Then it must be Prudent, that is to say, Wise. And, in order to be this, a good memory of the things which have been seen is requisite, and a good knowledge of present things, and good foresight for things of the future. And, as the Philosopher says in the sixth book of Ethics, it is impossible for the man who is not good to be wise; and therefore he is not to be called a wise man who acts with cunning and with deception, but he is to be called an astute man. As no one would call him a wise man who might indeed know how to draw with the point of a knife in the pupil of the eye, even so he is not to be called a wise man who knows how to do a bad thing well, in the doing of which he must always first injure some other person. If we consider well, good counsel springs from Prudence, which leads or guides a man, and other men, to a good end in human affairs. And this is that gift which Solomon, perceiving himself to be placed as ruler over the people, asked of God, even as it is written in the Third Book of Kings; nor does the prudent man wait for counsel to be asked of him; but of himself, foreseeing the need for it, unasked he gives counsel or advice; like the rose, which not only to him who goes to her for her sweet odour freely gives it, but also to any one who passes near.

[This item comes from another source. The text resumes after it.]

[-7.624, 1.965, -13.801], [-4.738, 5.128, -13.673], [-1.762, 2.576, -12.473], [-6.244, 2.685, -11.951], [-8.019, 4.401, -11.913], [-4.082, 3.902, -11.871], [-2.021, 1.468, -10.155], [-3.996, 5.628, -10.069], [-6.013, 1.355, -9.945], [-0.032, 5.755, -9.911], [-2.026, 2.806, -8.071], [-6.002, 2.862, -8.016], [-3.993, 4.269, -8.019], [-0.023, 4.224, -8.005], [-4.014, 0.0, -6.021], [-6.021, 1.419, -6.021], [0.0, 0.0, -6.021], [-2.007, 1.419, -6.021], [-2.007, 2.838, -4.014], [-4.014, 4.257, -4.014], [-6.021, 2.838, -4.014], [0.0, 4.257, -4.014], [0.0, 0.0, -2.007], [-2.007, 1.419, -2.007], [-4.014, 0.0, -2.007], [-6.021, 1.419, -2.007], [-6.021, 2.838, 0.0], [0.0, 4.257, 0.0], [-2.007, 2.838, 0.0], [-4.014, 4.257, 0.0], [-4.014, 0.0, 2.007], [-6.021, 1.419, 2.007], [0.0, 0.0, 2.007], [-2.007, 1.419, 2.007], [-2.007, 2.838, 4.014], [-4.014, 4.257, 4.014], [-6.021, 2.838, 4.014], [0.0, 4.257, 4.014], [0.0, 0.0, 6.021], [-2.007, 1.419, 6.021], [-4.014, 0.0, 6.021], [-6.021, 1.419, 6.021], [-4.061, 4.241, 8.011], [-7.998, 4.258, 8.035], [-2.006, 2.893, 7.983], [-6.039, 2.788, 8.076], [-4.047, 5.729, 9.956], [-2.007, 1.336, 9.853], [-8.033, 5.678, 10.041], [-6.049, 1.456, 10.2], [-3.913, 4.131, 11.772], [-0.174, 4.14, 11.95], [-2.042, 2.488, 11.938], [-6.051, 2.979, 12.236], [-3.124, 1.41, 13.809], [-3.278, 4.921, 13.856], [-0.814, 1.542, 14.07], [-0.952, 4.509, 14.158], [-5.807, 2.974, 14.622], [-0.24, 3.036, 15.75], [-4.31, 4.402, 15.837], [-0.292, 5.867, 15.853], [-4.292, 1.644, 15.846], [-6.57, 4.519, 16.412], [-2.56, 3.033, 16.43], [-6.547, 1.54, 16.42], [-2.585, 5.855, 16.472], [-4.857, 3.013, 17.647], [-0.825, 4.431, 17.653], [-4.842, 5.859, 17.583], [-0.833, 1.608, 17.646], [-7.114, 3.013, 18.314], [-3.109, 4.423, 18.329], [-7.13, 5.858, 18.363], [-3.113, 1.627, 18.341], [-2.389, 3.022, 19.971], [-6.398, 4.436, 19.969], [-2.419, 5.864, 19.966], [-6.41, 1.599, 19.972], [-0.259, 3.017, 20.368], [-4.271, 4.439, 20.398], [-0.283, 5.856, 20.386], [-4.284, 1.61, 20.392], [-3.558, 3.016, 22.037], [-7.565, 4.421, 21.98], [-3.592, 5.875, 22.023], [-7.58, 1.608, 22.027], [-5.84, 3.004, 22.72], [-1.819, 4.42, 22.731], [-5.848, 5.857, 22.73], [-1.825, 1.633, 22.665]]}}], "notes_on_the_results": {"notes": ["the search could add or remove atoms at the chemical potentials given, as if from a reservoir, and the interface energy includes what that gained; had the two crystals been their only source, with pure elements left over, the same cells would give 1.38 J/m², or less if those elements reacted in turn"]}, "run_times": ["structure search with the learned potential PET-MAD, 6 runs (102 to 213 atoms): 487 to 1,190 s each on 16 vCPUs (AMD EPYC).", "r²SCAN relaxation in our DFT code, 3 runs (102 to 213 atoms): 127 to 437 s each on 16 vCPUs (AMD EPYC).", "r²SCAN single point in our DFT code (102 atoms): 518 s on 16 vCPUs (AMD EPYC).", "r²SCAN single point in our DFT code, 2 runs (102 to 213 atoms): 256 to 551 s each on 16 vCPUs (Intel Xeon)."]}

Here it would be possible for any doctor or lawyer to say: Then shall I carry my counsel or advice, and shall I give it even before it be asked of me, and shall I not reap fruit from my art or skill? I reply in the words of our Saviour: “Freely ye have received, freely give.” I say, then, Master Lawyer, that those counsels which have no respect to thine art, and which proceed alone from that good sense or wisdom which God gave thee (which is the prudence of which we speak), thou oughtest not to sell to the sons or children of Him who has given it to thee. But those counsels which belong to the art which thou hast purchased, thou mayst sell; but not in such a way but that at any time the tenth part of them may be fitly set apart and given unto God, that is, to those unhappy ones to whom the Divine protection is all that is left.
Likewise at this age it is right to be Just, in order that the judgments and the authority of the man may be a light and a law to other men. And because this particular Virtue, that is to say, Justice, was seen by the ancient philosophers to appear perfect in men of this age, they entrusted the government of the cities to those men who had attained that age; and therefore the college of Rectors was called the Senate. Oh, my unhappy, unhappy country! how my heart is wrung with pity for thee whenever I read, whenever I write, anything which may have reference to Civil Government! But since in the last treatise of this book Justice will be discussed, to the present let this slight notice of it suffice.